INSTRUCTIONS -
- a) Using the blog text on data science tips, explain in one to three sentences why it summarizes key points from the original articles.
- b) The blog text on data science tips has an entry whose lines each open with a label followed by a colon, starting with "Author". List all of these labels in order.

As a data specialist, expectations are high. Data scientists are perceived as essentially magicians, who can wrangle data, whip up an algorithm and pull a result out of their hat. On demand.
Like you, we know that it takes work, trial and error and a community to create and deliver quality analysis and to provide valuable business insights. This blog is designed to give you a summary of some of the best examples that appear in multiple journals. In short, if you need a tip for solving a business or data problem, check here first. We aren’t replacing the original articles. Rather, we are summarizing key points to help you zero in on where to find the details.
Let’s get started.
Author: Tirthajyoti Sarkar, ON Semiconductor
Source: https://towardsdatascience.com/activation-maps-for-deep-learning-models-in-a-few-lines-of-code-ed9ced1e8d21
How: Convolutional Neural Network (CNN); Detailed instructions and code are available via Jupyter notebook, A single function to streamline image classification with Keras and nice little library called Keract
When to use this: When needing to construct a deep learning model with an image dataset and need to test image(s) within that set
Why it’s helpful: As the author states in his related article, “we aim to write a single utility function, which can take just the name of your folder where training images are stored, and give you back a fully trained CNN model.” “You can train a CNN, generate activation maps, and display them layer by layer — from scratch.”

DATA FOR ANALYSIS -
{"formula": "Ga4AsBi3", "sg": "I-42m, tetragonal", "xc": "DFT-r2SCAN", "formation energy from the elements [eV/atom]": -0.11}
{"formula": "La4PtIn3", "sg": "Pmm2", "xc": "r²SCAN+rVV10", "formation energy from the elements [eV/atom]": -0.72}
{"formula": "InAl3AsSb3", "sg": "P3m1, trigonal", "xc": "PET-MAD-S 1.6 (machine-learned potential)", "formation energy from the elements [eV/atom]": -0.28}
{"formula": "Pb5S2Te3", "sg": "C2/m", "xc": "PBEsol+SOC", "remark": "doubtful: it includes the strain energy of another functional's geometry", "formation energy from the elements [eV/atom]": -0.36}
{"formula": "HfSnTe4", "sg": "C2/m", "xc": "HSE06+D3(BJ)", "formation energy from the elements [eV/atom]": -0.53}
{"formula": "Hf2NbCN2", "sg": "I4/mmm, tetragonal", "xc": "DFT-PBEsol", "formation energy from the elements [eV/atom]": -1.47}
{"formula": "PtAg2CuAl4", "sg": "P3m1", "xc": "DFT-HSE06", "formation energy from the elements [eV/atom]": -0.37}
{"formula": "Ca2CdSbBi", "sg": "Cmc21, orthorhombic", "xc": "PBEsol+D3(BJ)", "remark": "doubtful: it includes the strain energy of another functional's geometry", "formation energy from the elements [eV/atom]": -0.75}
{"formula": "Fr4ZnP2", "sg": "R-3m, rhombohedral", "xc": "DFT-r2SCAN", "formation energy from the elements [eV/atom]": -0.45}
{"formula": "Lu2ScZrP4", "sg": "P2/m, monoclinic", "xc": "DFT-r2SCAN", "formation energy from the elements [eV/atom]": -1.73}
{"formula": "Ta2V2C3", "sg": "R3m", "xc": "r²SCAN+rVV10", "formation energy from the elements [eV/atom]": -0.59}
{"formula": "MgPbSSe", "sg": "P4/mmm, tetragonal", "xc": "MS-B86bl", "formation energy from the elements [eV/atom]": -0.73}
{"formula": "WPt2S2Se4", "sg": "P3m1", "xc": "DFT-HSE06", "remark": "doubtful: it includes the strain energy of another functional's geometry", "formation energy from the elements [eV/atom]": -0.37}
{"formula": "Li2MgSnSe3S", "sg": "P1, triclinic", "xc": "DFT-r2SCAN", "formation energy from the elements [eV/atom]": -1.14}
{"formula": "RhPdAs", "sg": "F-43m, cubic", "xc": "vdW-DF2", "remark": "doubtful: it includes the strain energy of another functional's geometry", "formation energy from the elements [eV/atom]": 0.08}
{"formula": "Zn2SnTe3Se", "sg": "Cm, monoclinic", "xc": "DFT-r2SCAN", "formation energy from the elements [eV/atom]": -0.43}
{"formula": "Si3Ge2Sn", "sg": "P3m1, trigonal", "xc": "mBEEF", "remark": "doubtful: it includes the strain energy of another functional's geometry", "formation energy from the elements [eV/atom]": 0.11}
{"formula": "CaLaIrCu", "sg": "Amm2", "xc": "DFT-PBEsol", "formation energy from the elements [eV/atom]": -0.36}
{"formula": "Na2YScSe3S", "sg": "Pm, monoclinic", "xc": "DFT-HSE06", "formation energy from the elements [eV/atom]": -1.90}
{"formula": "Pb2CdSnTe4", "sg": "R-3m", "xc": "DFT-r2SCAN", "formation energy from the elements [eV/atom]": -0.42}
{"formula": "WRu2In", "sg": "P4/mmm", "xc": "DFT-PBEsol", "formation energy from the elements [eV/atom]": 0.02}
{"formula": "MgCdTe2", "sg": "Pmn21", "xc": "DFT (LDA)", "formation energy from the elements [eV/atom]": -0.55}
{"formula": "Fe3Ir", "sg": "Pm-3n, cubic", "xc": "SevenNet-0 (machine-learned potential)", "formation energy from the elements [eV/atom]": -0.09}
{"formula": "FeCu2In4", "sg": "I4/mmm, tetragonal", "xc": "DFT-PBEsol", "remark": "not the ground state", "formation energy from the elements [eV/atom]": 0.11}
{"formula": "Sc2NiZnSi2", "sg": "Pmm2", "xc": "PET-OMat-S (machine-learned potential)", "formation energy from the elements [eV/atom]": -0.68}
{"formula": "BaSrBi2O2Se3", "sg": "Cm, monoclinic", "xc": "rSCAN", "remark": "doubtful: it includes the strain energy of another functional's geometry", "formation energy from the elements [eV/atom]": -1.70}
{"formula": "Rh2CdAu3Zn6", "sg": "I4mm, tetragonal", "xc": "PET-OMat-S (machine-learned potential)", "formation energy from the elements [eV/atom]": -0.26}
{"formula": "Sn2F3I", "sg": "Cmcm", "xc": "SOGGA", "remark": "doubtful: it includes the strain energy of another functional's geometry", "formation energy from the elements [eV/atom]": -1.86}
{"formula": "Sr2Cu2MgO2Se2", "sg": "I4/mmm, tetragonal", "xc": "DFT-r2SCAN", "formation energy from the elements [eV/atom]": -1.87}
{"formula": "Ti4NiGaC2", "sg": "P-6m2", "xc": "DFT-r2SCAN", "formation energy from the elements [eV/atom]": -0.73}
{"formula": "Ba2SrCa", "sg": "P4mm, tetragonal", "xc": "optB88-vdW", "formation energy from the elements [eV/atom]": 0.01}
{"formula": "RbNaI2O6", "sg": "Pm", "xc": "SevenNet-l3i5 (machine-learned potential)", "formation energy from the elements [eV/atom]": -0.92}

1. reaction cyclo[CH2CH2CH2CH2CH]* → cyclo[CH2CH2CH2CHCH]* + H* on Si-terminated hexagonal MoSi2(10-11): optB88-vdW//rev-vdW-DF2 (remark: not checked against measurements) reaction energy E_rxn, non-interacting separate adsorbates -0.19 eV
2. *RhH(PF3)2 + *H → *Rh(PF3)2 + *H2 on Rh(111): RPBE//rev-vdW-DF2 (remark: this method puts whole depositions too far uphill; a bond is so stretched that an adsorbate may be little more than its pieces; a ligand is bound by another atom than usual) reaction energy E_rxn, non-interacting separate adsorbates 0.43 eV
3. AlH2Cl* dissociation to AlHCl* + H* at the (0001) surface of ruthenium: optB88-vdW//rev-vdW-DF2 (remark: this method puts whole depositions too far uphill) reaction energy E_rxn, non-interacting separate adsorbates -0.03 eV
4. otherwise H-terminated Si(001)-(2×1), reaction C(CH3)3* → H* + CH2C(CH3)2(g) (β-hydride elimination; the group's β H atom goes to the Si atom that bore the alkyl) at the two atoms of one dimer (Si-C(CH3)3 and Si-H), 2.36 nm² supercell: ωB97M-V//r²SCAN+rVV10 (remark: not checked against measurements) energy change of reaction, final state = separated products 1.44 eV
5. *Ir(CH2CHCHCH2) + *O → *Ir(CH2CHCCH2) + *OH on Ir(211): r²SCAN+rVV10//rev-vdW-DF2 (remark: this method puts whole depositions too far uphill) reaction energy E_rxn, non-interacting separate adsorbates 0.34 eV
6. bare C54-TiSi2(001), reaction MoO2Cl2 → MoO2Cl* + Cl* at a full inhibitor layer of trimethoxy(propyl)silane (bound by Si(nPr)(OMe)3 → SiC5H13O2* + CH3O*; 1.3 per nm²), less one molecule per cell,, 1.57 nm² cell: optB88-vdW//r²SCAN+rVV10 (remark: not checked against measurements; other bonds change too; the inhibitors move aside, over an unknown barrier; the slab has a lower form) ΔE, separated reactants → adsorbed products -6.00 eV
7. Si(001)-(2×1):H with one C atom in the nearest like top-layer position not directly bonded to the reaction site, which is itself not part of the H coverage, reaction Cl* + H* → HCl(g) (recombinative desorption) at neighbouring atoms of two dimers in one row (Si-Cl and Si-H), 2.36 nm² supercell: HSE06-D3(BJ)//r²SCAN+rVV10 (remark: not checked against measurements) energy change of reaction, final state = separated products 3.12 eV, pre-desorption reaction energy (to adsorbed products) 2.87 eV, product desorption energy 0.25 eV
8. amorphous Si3N4 with 4.3 NH2 and 4.3 NH per nm², reaction N-H* + HfCp2Cl2 → N-Hf(C5H5)2Cl* + HCl (HfCp2Cl2 = dichlorobis(cyclopentadienyl)hafnium) at a full inhibitor layer of acetic acid (bound by AcOH + NH2* → C2H3O2* + NH3; 4.3 per nm²), 1.16 nm² cell: rev-vdW-DF2//r²SCAN+rVV10 (remark: not checked against measurements; its edge-sharing tetrahedra may be unusually reactive; one patch of a glass that a learned potential made; the slab has a lower form) net reaction energy with reactants and products at infinite separation 2.22 eV
9. monoclinic HfO2(001) with a bridging hydroxyl coverage of 7.6 OH/nm², reaction O-H* + TaCl5 → O-TaCl4* + HCl (first ligand exchange), 1.06 nm² supercell: ωB97M-V//r²SCAN+rVV10 (remark: not checked against measurements; other bonds change too) net reaction energy including product desorption, from separated reactants to separated products -2.11 eV, product-complex energy relative to the separated reactants (products adsorbed, not yet desorbed) -2.66 eV, product desorption energy 0.55 eV
10. MoOI2* dissociation to MoOI* + I* at the (111) surface of molybdenum: r²SCAN+rVV10//rev-vdW-DF2 (remark: this method puts whole depositions too far uphill; a bond is so stretched that an adsorbate may be little more than its pieces) reaction energy E_rxn, non-interacting separate adsorbates -0.20 eV
11. bare monoclinic ZrO2(-111), ligand transfer O* + SOCl2 → O-SOCl* + Cl*, which hands Cl to a top Zr atom (originally bonded to 6 O), 1.33 nm² cell: r²SCAN+rVV10 (remark: not checked against measurements; the ligand ends on another atom) reaction energy with the separated reactants as the zero of energy -3.24 eV
12. reaction CO* → C* + O* on Si-terminated MnP-type RhSi(011) (axes b < a < c): rev-vdW-DF2 (remark: not checked against measurements) reaction energy E_rxn, non-interacting separate adsorbates 1.58 eV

{"compound": "potassium calcium cadmium antimonide K2CaCdSb2", "space_group": "P-4m2, #115", "method": "PET-MAD-S 1.6 (machine-learned potential)", "wavenumber of the lowest-lying optical phonon at the Brillouin zone centre (negative if imaginary) [1/cm]": 70.94}
{"compound": "Sr2YScNi4Zn2", "space_group": "C222, #21", "system": "keeping the Sr2YScPt4Zn2 lattice", "method": "PET-OMat-S (machine-learned potential)", "wavenumber of the lowest-lying optical phonon at the Brillouin zone centre (negative if imaginary) [1/cm]": 38.81}
{"compound": "barium magnesium arsenide Ba3Mg2As4", "space_group": "C2/m, #12", "method": "PET-MAD-S 1.6 (machine-learned potential)", "wavenumber of the lowest-lying optical phonon at the Brillouin zone centre (negative if imaginary) [1/cm]": 63.78}
{"compound": "intermetallic HfCuSn", "space_group": "P6_3mc, #186", "system": "+2% strain along [1-100], no Poisson relaxation", "method": "PBEsol", "wavenumber of the lowest-lying optical phonon at the Brillouin zone centre (negative if imaginary) [1/cm]": 91.06}
{"compound": "intermetallic Pd3Zn", "space_group": "Pm-3m, #221", "method": "HSE06", "wavenumber of the lowest-lying optical phonon at the Brillouin zone centre (negative if imaginary) [1/cm]": 131.6}
{"compound": "intermetallic V3W5", "space_group": "Im-3m, #229", "system": "ε_biax = -1.5% in the (110) plane", "method": "PBEsol", "wavenumber of the lowest-lying optical phonon at the Brillouin zone centre (negative if imaginary) [1/cm]": 149.5}
{"compound": "Li2ZnBr4", "space_group": "P-42m", "method": "PBEsol+U+D3(BJ)-ATM", "wavenumber of the lowest-lying optical phonon at the Brillouin zone centre (negative if imaginary) [1/cm]": 55.36, "average electronic part of the relative permittivity": 3.320, "isotropically averaged refractive index n(λ → ∞)": 1.822, "ne − no": -0.005}
{"compound": "Cd3ZnO4", "space_group": "P-43m", "system": "+1% biaxial strain in the (110) plane, other dimensions held", "method": "r²SCAN", "wavenumber of the lowest-lying optical phonon at the Brillouin zone centre (negative if imaginary) [1/cm]": 78.05}
{"compound": "Zr6WPt", "space_group": "I4/mmm", "system": "at 3 GPa", "method": "r²SCAN", "wavenumber of the lowest-lying optical phonon at the Brillouin zone centre (negative if imaginary) [1/cm]": 103.2}
{"compound": "niobium tungsten molybdenum carbide NbWMoC3", "space_group": "Amm2, #38", "method": "PET-MAD-S 1.6 (machine-learned potential)", "wavenumber of the lowest-lying optical phonon at the Brillouin zone centre (negative if imaginary) [1/cm]": 134.8}
{"compound": "Hg3Cu", "space_group": "I4/mmm", "method": "PBEsol", "wavenumber of the lowest-lying optical phonon at the Brillouin zone centre (negative if imaginary) [1/cm]": 30.48}
{"compound": "AlBNP", "space_group": "Pmc2_1, #26", "system": "ε_biax = +3% in the (100) plane", "method": "r²SCAN", "wavenumber of the lowest-lying optical phonon at the Brillouin zone centre (negative if imaginary) [1/cm]": 178.8, "average κL at room temperature [W/mK]": 52.49, "isotopically pure lattice thermal conductivity κ_pure at room temperature, averaged over x, y and z [W/mK]": 52.98}
{"compound": "niobium tungsten tin phosphide NbWSnP", "space_group": "Imm2, #44", "method": "PET-OMat-S (machine-learned potential)", "wavenumber of the lowest-lying optical phonon at the Brillouin zone centre (negative if imaginary) [1/cm]": 122.3}
{"compound": "Ag2ZnGeS2Se2", "space_group": "Fmm2", "method": "r²SCAN", "wavenumber of the lowest-lying optical phonon at the Brillouin zone centre (negative if imaginary) [1/cm]": 37.23}
{"compound": "bismuth tin oxide Bi2Sn2O7", "space_group": "C2/m, #12", "system": "pressure: 12 GPa", "method": "PBEsol", "wavenumber of the lowest-lying optical phonon at the Brillouin zone centre (negative if imaginary) [1/cm]": 51.68, "average electronic part of the relative permittivity": 6.130, "isotropically averaged refractive index n(λ → ∞)": 2.476}
{"compound": "Sn3TeSe5", "space_group": "R3, #146", "system": "ε_biax = -1.5% in the (0001) plane", "method": "r2SCAN+rVV10", "wavenumber of the lowest-lying optical phonon at the Brillouin zone centre (negative if imaginary) [1/cm]": 58.34}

SOLUTIONS IN ORDER -
- a) The key points are summarized to help readers zero in on where to find the details. The summaries are not meant to replace the original articles.

- b)
- Author
- Source
- How
- When to use this
- Why it’s helpful